Should a line in the entries below contain "OMat", return that line.

※ ※ ※

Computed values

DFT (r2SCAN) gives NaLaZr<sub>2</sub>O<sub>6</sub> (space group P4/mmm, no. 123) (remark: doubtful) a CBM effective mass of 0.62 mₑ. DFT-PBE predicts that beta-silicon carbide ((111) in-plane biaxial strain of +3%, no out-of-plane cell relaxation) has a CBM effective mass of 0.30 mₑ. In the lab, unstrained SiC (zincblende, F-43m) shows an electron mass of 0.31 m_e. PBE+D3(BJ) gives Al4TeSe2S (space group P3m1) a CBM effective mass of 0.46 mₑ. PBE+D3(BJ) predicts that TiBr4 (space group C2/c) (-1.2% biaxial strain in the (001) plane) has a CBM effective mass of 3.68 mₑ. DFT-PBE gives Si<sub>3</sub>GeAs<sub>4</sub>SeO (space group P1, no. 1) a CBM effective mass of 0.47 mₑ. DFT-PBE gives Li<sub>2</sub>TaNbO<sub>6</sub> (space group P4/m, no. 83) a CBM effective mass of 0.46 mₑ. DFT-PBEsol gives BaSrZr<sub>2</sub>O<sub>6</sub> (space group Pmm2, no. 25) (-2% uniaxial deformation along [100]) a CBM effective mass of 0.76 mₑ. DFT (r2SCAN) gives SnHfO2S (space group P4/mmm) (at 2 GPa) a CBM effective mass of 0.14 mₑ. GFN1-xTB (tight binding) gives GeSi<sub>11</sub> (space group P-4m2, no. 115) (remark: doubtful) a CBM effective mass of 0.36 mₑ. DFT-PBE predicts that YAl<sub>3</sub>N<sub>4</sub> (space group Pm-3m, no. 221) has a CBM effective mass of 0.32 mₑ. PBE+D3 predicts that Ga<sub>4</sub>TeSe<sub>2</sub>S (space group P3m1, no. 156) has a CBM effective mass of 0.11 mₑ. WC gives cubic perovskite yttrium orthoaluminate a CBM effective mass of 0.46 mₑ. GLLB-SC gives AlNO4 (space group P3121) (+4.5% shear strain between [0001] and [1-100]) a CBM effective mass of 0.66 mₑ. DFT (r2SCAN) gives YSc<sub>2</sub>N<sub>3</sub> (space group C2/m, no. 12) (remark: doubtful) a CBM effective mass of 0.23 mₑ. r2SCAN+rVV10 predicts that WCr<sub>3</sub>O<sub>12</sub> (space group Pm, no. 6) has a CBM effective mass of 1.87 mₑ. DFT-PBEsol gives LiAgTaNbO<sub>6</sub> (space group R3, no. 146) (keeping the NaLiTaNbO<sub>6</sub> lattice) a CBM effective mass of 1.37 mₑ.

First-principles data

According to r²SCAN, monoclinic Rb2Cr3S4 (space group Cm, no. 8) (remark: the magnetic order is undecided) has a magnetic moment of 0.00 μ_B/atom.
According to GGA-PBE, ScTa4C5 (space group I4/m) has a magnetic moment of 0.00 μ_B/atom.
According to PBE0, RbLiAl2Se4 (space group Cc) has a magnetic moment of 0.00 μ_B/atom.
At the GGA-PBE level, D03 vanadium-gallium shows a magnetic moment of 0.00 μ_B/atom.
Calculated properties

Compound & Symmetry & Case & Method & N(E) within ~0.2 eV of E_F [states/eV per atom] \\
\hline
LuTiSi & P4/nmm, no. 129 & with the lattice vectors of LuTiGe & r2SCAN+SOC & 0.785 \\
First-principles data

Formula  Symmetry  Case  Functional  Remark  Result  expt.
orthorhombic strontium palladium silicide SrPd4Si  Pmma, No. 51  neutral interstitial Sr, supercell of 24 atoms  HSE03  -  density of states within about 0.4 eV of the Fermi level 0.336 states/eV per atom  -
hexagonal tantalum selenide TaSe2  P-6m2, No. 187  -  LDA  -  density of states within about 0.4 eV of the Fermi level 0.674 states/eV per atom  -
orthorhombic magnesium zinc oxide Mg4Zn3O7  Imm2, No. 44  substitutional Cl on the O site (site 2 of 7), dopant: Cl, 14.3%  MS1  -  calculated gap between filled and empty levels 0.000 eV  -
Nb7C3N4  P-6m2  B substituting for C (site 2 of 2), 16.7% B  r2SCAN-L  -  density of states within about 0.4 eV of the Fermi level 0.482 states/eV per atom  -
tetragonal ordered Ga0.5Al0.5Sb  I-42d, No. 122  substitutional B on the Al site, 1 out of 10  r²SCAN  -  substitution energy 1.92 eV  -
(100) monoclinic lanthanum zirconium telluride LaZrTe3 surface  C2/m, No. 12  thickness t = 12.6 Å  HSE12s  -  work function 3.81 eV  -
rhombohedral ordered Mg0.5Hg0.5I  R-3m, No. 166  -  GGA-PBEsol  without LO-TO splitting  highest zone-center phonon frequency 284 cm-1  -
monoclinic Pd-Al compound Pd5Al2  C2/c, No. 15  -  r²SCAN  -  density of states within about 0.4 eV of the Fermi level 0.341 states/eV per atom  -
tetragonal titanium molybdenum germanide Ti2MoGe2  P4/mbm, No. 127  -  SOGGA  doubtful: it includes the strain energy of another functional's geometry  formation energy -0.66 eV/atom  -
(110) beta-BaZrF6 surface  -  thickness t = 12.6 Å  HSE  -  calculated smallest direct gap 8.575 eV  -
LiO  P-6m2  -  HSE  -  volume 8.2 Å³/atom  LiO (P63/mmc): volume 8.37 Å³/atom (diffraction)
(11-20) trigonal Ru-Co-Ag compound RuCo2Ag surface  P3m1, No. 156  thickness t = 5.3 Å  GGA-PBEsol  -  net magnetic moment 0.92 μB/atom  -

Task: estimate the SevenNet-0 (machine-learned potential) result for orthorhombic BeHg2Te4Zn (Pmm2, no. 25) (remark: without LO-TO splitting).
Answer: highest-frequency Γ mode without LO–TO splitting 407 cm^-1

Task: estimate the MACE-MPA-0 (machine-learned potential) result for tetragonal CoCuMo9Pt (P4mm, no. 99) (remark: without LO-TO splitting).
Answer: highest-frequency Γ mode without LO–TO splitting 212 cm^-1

※ ※ ※

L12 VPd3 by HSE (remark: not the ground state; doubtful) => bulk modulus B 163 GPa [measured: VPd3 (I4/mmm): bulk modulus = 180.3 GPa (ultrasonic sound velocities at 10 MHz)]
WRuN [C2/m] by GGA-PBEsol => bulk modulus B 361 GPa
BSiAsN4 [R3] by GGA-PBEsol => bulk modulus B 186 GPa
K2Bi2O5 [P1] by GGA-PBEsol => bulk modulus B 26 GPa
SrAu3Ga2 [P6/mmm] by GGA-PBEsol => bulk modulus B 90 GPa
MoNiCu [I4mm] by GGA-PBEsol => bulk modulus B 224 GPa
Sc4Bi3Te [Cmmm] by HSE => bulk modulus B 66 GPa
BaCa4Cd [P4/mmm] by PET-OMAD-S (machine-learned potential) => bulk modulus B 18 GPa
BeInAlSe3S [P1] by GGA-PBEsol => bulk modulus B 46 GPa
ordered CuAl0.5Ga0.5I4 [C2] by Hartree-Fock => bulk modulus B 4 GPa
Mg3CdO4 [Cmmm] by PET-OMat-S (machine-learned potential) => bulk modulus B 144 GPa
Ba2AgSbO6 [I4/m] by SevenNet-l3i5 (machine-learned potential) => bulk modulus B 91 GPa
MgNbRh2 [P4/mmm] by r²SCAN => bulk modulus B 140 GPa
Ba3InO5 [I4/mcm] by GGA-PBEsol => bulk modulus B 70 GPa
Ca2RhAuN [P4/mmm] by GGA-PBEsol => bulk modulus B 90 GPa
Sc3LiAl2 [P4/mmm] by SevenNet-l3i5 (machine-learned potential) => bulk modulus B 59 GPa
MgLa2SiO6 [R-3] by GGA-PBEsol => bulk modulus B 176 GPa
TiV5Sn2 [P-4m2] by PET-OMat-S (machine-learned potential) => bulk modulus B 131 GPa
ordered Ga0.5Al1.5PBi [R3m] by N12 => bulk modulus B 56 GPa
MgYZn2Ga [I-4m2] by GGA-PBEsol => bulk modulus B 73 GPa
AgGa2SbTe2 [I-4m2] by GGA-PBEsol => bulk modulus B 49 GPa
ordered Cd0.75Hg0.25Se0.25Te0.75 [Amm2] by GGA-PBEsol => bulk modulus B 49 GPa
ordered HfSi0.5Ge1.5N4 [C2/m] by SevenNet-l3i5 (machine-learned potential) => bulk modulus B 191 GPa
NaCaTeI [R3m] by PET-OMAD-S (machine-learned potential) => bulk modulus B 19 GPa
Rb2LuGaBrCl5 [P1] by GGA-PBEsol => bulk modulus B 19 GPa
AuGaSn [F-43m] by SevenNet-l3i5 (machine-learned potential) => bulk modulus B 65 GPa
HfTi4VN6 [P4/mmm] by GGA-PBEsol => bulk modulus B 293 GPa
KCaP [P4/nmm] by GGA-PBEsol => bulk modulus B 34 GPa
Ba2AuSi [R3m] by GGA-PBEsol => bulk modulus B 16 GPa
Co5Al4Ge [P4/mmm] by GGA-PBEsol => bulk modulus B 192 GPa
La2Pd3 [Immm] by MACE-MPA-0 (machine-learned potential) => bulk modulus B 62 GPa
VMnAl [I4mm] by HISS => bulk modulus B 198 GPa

※ ※ ※

(RESPONSE)
Mg3CdO4 [Cmmm] by PET-OMat-S (machine-learned potential) => bulk modulus B 144 GPa
TiV5Sn2 [P-4m2] by PET-OMat-S (machine-learned potential) => bulk modulus B 131 GPa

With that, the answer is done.